Creating and managing a home Wi-Fi network can be tricky, especially for those who are not tech-savvy.

Though makers of Wi-Fi access points have tried to simplify their hardware setup, their gadgetry remains tricky to figure out. That goes double when you need to modify the settings of an existing wireless network – even I often forget how to pull up my access point’s admin console.

Apple has made great strides in user-friendliness with its AirPort devices, but hardware from the likes of Linksys and Netgear lags in this regard.

Getting the Wi-Fi network to blanket a house completely is another issue, especially larger residences with multiple floors and thick walls that create dead spots. Such range problems can be fixed with an access point that communicates with extender devices scattered about a house. But, again, setup tends not to be easy.

Wi-Fi routers are often not much to look at, either, with ungainly shapes, garish colors and unsightly antennae that prevent users from positioning such a gizmo in a high and open area. My Linksys WRT router is far from the ugliest I’ve seen, but it is still homely enough to be exiled to the floor alongside my Xfinity cable modem.


Eero, a company I had not heard of until recently, is attempting to eliminate all these problems with its $200 Wi-Fi device (combining router and wireless access point functionality) of the same name. Notably, it sells Eeros in $500 three-packs for users to deploy throughout a home for better coverage. Setup is simple, and it’s easy to add more of the handsome devices if you need them.


Hello, Soap Bars -- There’s something distinctly Apple-esque about unpacking and handling the trio of Eero gizmos sent to me for review (I later also received a fourth). They vaguely resemble oversized bars of beauty soap.


I positioned one of my Eeros atop my desk next to my Mac in my second-floor office, which I’d never do with my Linksys (but have done with reasonably attractive AirPort base stations in the past).


Setup was mostly painless. To begin, I plugged one of the Eeros into my cable modem via an Ethernet cable and connected it to a power outlet. Then I used the Eero app on my iPhone to locate the contraption and create a network name and password. The app also asked me to pick a device name from a list or make one from scratch; I chose to christen my router, oh-so-imaginatively, “office.”

Presto, my Wi-Fi network was up and running.
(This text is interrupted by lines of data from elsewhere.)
Relaxed structures: ZrSiP2

The amount of Sn in ZrSiP2 was varied, by putting it in place of one Si atom in cells of 28 and 16 atoms. In each cell the atoms and the lattice relaxed.

ZrSiP2 (Pm), relaxed in r2SCAN:
{"group": "Pm", "cell": {"a": 3.719, "b": 3.637, "c": 5.347, "beta": 110.03}, "sites": [["P", "1a", 0.7317, 0, 0.415], ["P", "1b", 0.4221, 0.5, 0.8447], ["Si", "1b", 0.3469, 0.5, 0.4146], ["Zr", "1a", 0.0002, 0, 0.0008]]}

ZrSiP2 (Pm), relaxed in HSE06:
{"group": "Pm", "cell": {"a": 3.696, "b": 3.623, "c": 5.312, "beta": 110.2}, "sites": [["P", "1a", 0.7349, 0, 0.4169], ["P", "1b", 0.4207, 0.5, 0.845], ["Si", "1b", 0.3458, 0.5, 0.4131], ["Zr", "1a", 0.9995, 0, 0.0001]]}

ZrSiP2 (Pm), relaxed in HISS:
{"group": "Pm", "cell": {"a": 3.702, "b": 3.609, "c": 5.306, "beta": 110.12}, "sites": [["P", "1a", 0.7312, 0, 0.4152], ["P", "1b", 0.4204, 0.5, 0.8443], ["Si", "1b", 0.3503, 0.5, 0.4151], ["Zr", "1a", 0.9989, 0, 0.0005]]}

Sn substituting for Si in ZrSiP2 (Pm), 14.3% Sn, relaxed in r2SCAN:
28
Lattice="-7.4437 -3.6811 -0.0137 -5.6028 3.681 -5.0727 5.5634 -3.6825 -5.0542" pbc="T T T"
P -5.604 -1.853 -9.333
P -3.915 -3.845 -7.167
Si -9.867 -1.799 -7.171
Si -6.105 -1.832 -7.164
Sn -2.317 -1.842 -7.178
P -7.55 -0.007 -7.188
P -3.91 0.159 -7.176
P -0.091 -3.715 -7.137
Si 1.334 -1.838 -7.145
P -0.082 0.027 -7.122
Zr -5.61 -3.693 -5.06
Zr 1.828 -3.673 -5.084
Zr -9.332 0.001 -5.101
Zr -5.601 -0.001 -5.092
Zr -1.872 -3.739 -5.018
Zr -1.882 0.059 -5.019
P -7.456 1.842 -4.502
P -3.746 -5.535 -4.267
P -7.459 -1.826 -4.272
P -3.732 -1.848 -4.28
P -0.039 -1.829 -4.276
P -3.764 1.843 -4.271
P -5.682 -3.657 -2.102
Si -7.98 -1.876 -2.103
Si -4.239 -1.85 -2.116
Si -0.518 -1.846 -2.101
P -1.963 -0.023 -2.12
Zr -7.44 -3.678 -0.037

Sn substituting for Si in ZrSiP2 (Pm), 14.3% Sn, relaxed in PBEsol:
28
Lattice="-7.3127 -3.6669 0.017 -5.4831 3.6662 -4.9783 5.4862 -3.6683 -5.0065" pbc="T T T"
P -5.462 -1.845 -9.187
P -3.847 -3.84 -7.073
P -0.084 -3.722 -7.063
Sn -2.24 -1.835 -7.064
P -7.414 -0.005 -7.072
P -3.843 0.167 -7.081
Si -9.621 -1.795 -7.005
Si -5.926 -1.82 -7.011
Si 1.363 -1.835 -7.025
P -0.074 0.042 -7.048
Zr -5.498 -3.676 -4.956
Zr 1.807 -3.658 -5.009
Zr -9.155 -0.003 -4.975
Zr -5.489 -0.004 -4.982
Zr -1.827 -3.725 -4.939
Zr -1.84 0.06 -4.94
P -7.308 1.835 -4.435
P -3.661 -5.514 -4.203
P -7.305 -1.821 -4.192
P -3.641 -1.843 -4.214
P -0.024 -1.821 -4.23
P -3.679 1.836 -4.202
P -5.599 -3.649 -2.067
P -1.949 -0.015 -2.098
Si -7.786 -1.866 -2.015
Si -4.112 -1.852 -2.041
Si -0.471 -1.832 -2.045
Zr -7.315 -3.661 0.011

Sn substituting for Si in ZrSiP2 (Pm), 14.3% Sn, relaxed in HSE06:
28
Lattice="-7.4002 -3.668 -0.0053 -5.5644 3.6677 -5.0269 5.5365 -3.6695 -5.0211" pbc="T T T"
P -5.555 -1.846 -9.256
P -3.891 -3.834 -7.116
P -0.09 -3.709 -7.091
Si -9.796 -1.793 -7.097
Si -6.055 -1.824 -7.093
Sn -2.307 -1.835 -7.12
Si 1.329 -1.834 -7.084
P -7.504 -0.006 -7.13
P -0.08 0.031 -7.076
P -3.887 0.16 -7.123
Zr -5.57 -3.679 -5.011
Zr -1.855 -3.726 -4.978
Zr 1.822 -3.659 -5.042
Zr -9.271 -0.001 -5.045
Zr -5.56 -0.001 -5.039
Zr -1.866 0.06 -4.978
P -7.404 1.835 -4.464
P -3.715 -5.516 -4.232
P -7.404 -1.82 -4.233
P -3.698 -1.842 -4.242
P -0.032 -1.821 -4.246
P -3.733 1.836 -4.234
P -5.652 -3.644 -2.087
Si -7.925 -1.87 -2.071
Si -4.205 -1.846 -2.084
Si -0.512 -1.837 -2.077
P -1.958 -0.021 -2.108
Zr -7.395 -3.665 -0.022

Sn substituting for Si in ZrSiP2 (Pm), 14.3% Sn, relaxed in HISS:
28
Lattice="-7.4112 -3.6526 -0.0128 -5.578 3.6529 -5.0307 5.5397 -3.6541 -5.0131" pbc="T T T"
P -5.574 -1.838 -9.255
P -3.892 -3.812 -7.107
P -0.089 -3.685 -7.078
Si -9.833 -1.784 -7.114
Si -6.086 -1.818 -7.108
Sn -2.33 -1.828 -7.125
Si 1.308 -1.826 -7.09
P -7.513 -0.007 -7.128
P -0.08 0.027 -7.064
P -3.887 0.156 -7.116
Zr -9.285 0 -5.056
Zr -5.58 -3.665 -5.017
Zr -1.86 -3.707 -4.978
Zr 1.824 -3.644 -5.04
Zr -5.57 0 -5.048
Zr -1.869 0.056 -4.978
P -7.417 1.828 -4.459
P -3.724 -5.493 -4.231
P -7.42 -1.812 -4.236
P -3.709 -1.834 -4.24
P -0.034 -1.815 -4.239
P -3.742 1.829 -4.233
P -5.653 -3.627 -2.085
Si -7.955 -1.863 -2.088
Si -4.229 -1.835 -2.097
Si -0.528 -1.83 -2.086
P -1.952 -0.023 -2.102
Zr -7.402 -3.65 -0.034

Sn substituting for Si in ZrSiP2 (Pm), 25% Sn, relaxed in r2SCAN:
16
Lattice="1.8371 3.7181 -5.0857 -1.8371 3.7181 5.0858 5.6111 0 5.1064" pbc="T T T"
P 1.798 3.744 -2.067
Zr 3.706 3.72 -0.002
Zr 0.007 3.757 0.033
Zr 0.007 7.397 0.033
P 1.864 1.859 0.815
P 1.843 5.577 0.817
Si 1.388 1.859 2.993
Sn 5.174 1.859 2.993
P -0.039 3.692 3.019
P 3.574 3.849 2.97
Si 1.388 5.577 3.004
Si 5.071 5.577 3
Zr 1.869 3.716 5.084
P 3.741 5.577 5.696
P 3.751 1.859 5.905
P 1.737 3.587 8.056

Sn substituting for Si in ZrSiP2 (Pm), 25% Sn, relaxed in PBEsol:
16
Lattice="1.8264 3.7028 -5.0203 -1.8264 3.7028 5.0203 5.4893 0 5.0085" pbc="T T T"
P 1.75 3.747 -2.066
Zr -0.002 3.739 0.043
Zr 3.631 3.708 -0.005
Zr -0.002 7.37 0.043
P 1.831 1.851 0.783
P 1.811 5.554 0.792
Sn 5.077 1.851 2.933
P 3.47 3.85 2.894
Si 1.403 1.851 2.971
P -0.076 3.659 2.954
Si 1.368 5.554 2.982
Si 5.027 5.554 2.967
Zr 1.804 3.698 5.015
P 3.645 5.554 5.569
P 3.661 1.851 5.795
P 1.643 3.556 7.914

Sn substituting for Si in ZrSiP2 (Pm), 25% Sn, relaxed in HSE06:
16
Lattice="1.8341 3.7031 -5.0482 -1.8341 3.7031 5.0482 5.573 0 5.0582" pbc="T T T"
P 1.784 3.734 -2.061
Zr 0.009 3.74 0.035
Zr 3.688 3.705 -0.001
Zr 0.009 7.37 0.035
P 1.858 1.852 0.803
P 1.839 5.555 0.808
P 3.543 3.839 2.935
Si 1.384 1.852 2.977
Sn 5.126 1.852 2.96
P -0.05 3.672 2.987
Si 1.367 5.555 2.986
Si 5.05 5.555 2.98
Zr 1.854 3.702 5.047
P 3.718 5.555 5.639
P 3.728 1.852 5.853
P 1.709 3.567 7.983

Sn substituting for Si in ZrSiP2 (Pm), 25% Sn, relaxed in HISS:
16
Lattice="1.8307 3.6871 -5.0434 -1.8307 3.6871 5.0434 5.5871 0 5.0623" pbc="T T T"
P 1.793 3.713 -2.051
Zr 0.013 3.723 0.032
Zr 3.697 3.687 0
Zr 0.013 7.338 0.032
P 1.862 1.844 0.808
P 1.843 5.531 0.812
P 3.564 3.817 2.946
Si 1.371 1.844 2.966
Sn 5.125 1.844 2.959
P -0.037 3.661 2.993
Si 1.36 5.531 2.976
Si 5.042 5.531 2.973
Zr 1.866 3.687 5.043
P 3.733 5.531 5.651
P 3.741 1.844 5.858
P 1.733 3.557 7.99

Next, I worked on positioning and configuring two additional Eero devices on my home’s first floor – one beside a fruit bowl at the far end of the kitchen counter and the other out of sight atop the living room’s entertainment center.


I chose the rooms for a reason: My son uses an iMac at a kitchen workstation, while my mate is typically on her MacBook Air in her living-room easy chair, or just outside on the front porch.


These Eeros needed only power. The Eero app then took me through a set of simple setup screens to configure each gadget. Though the necessary steps caused me no headaches, I did hit a few stumbling blocks.

Hardware positioning was tricky, for starters. Ideally, according to Eero, the gizmos should be within 40 feet of each other and have a direct line of sight. My house is large and jumbled, though, which made such guidelines difficult to implement. Several times, the first-floor devices griped that they were not in range of their upstairs sibling, so I had to experiment a bit until I found positions they liked.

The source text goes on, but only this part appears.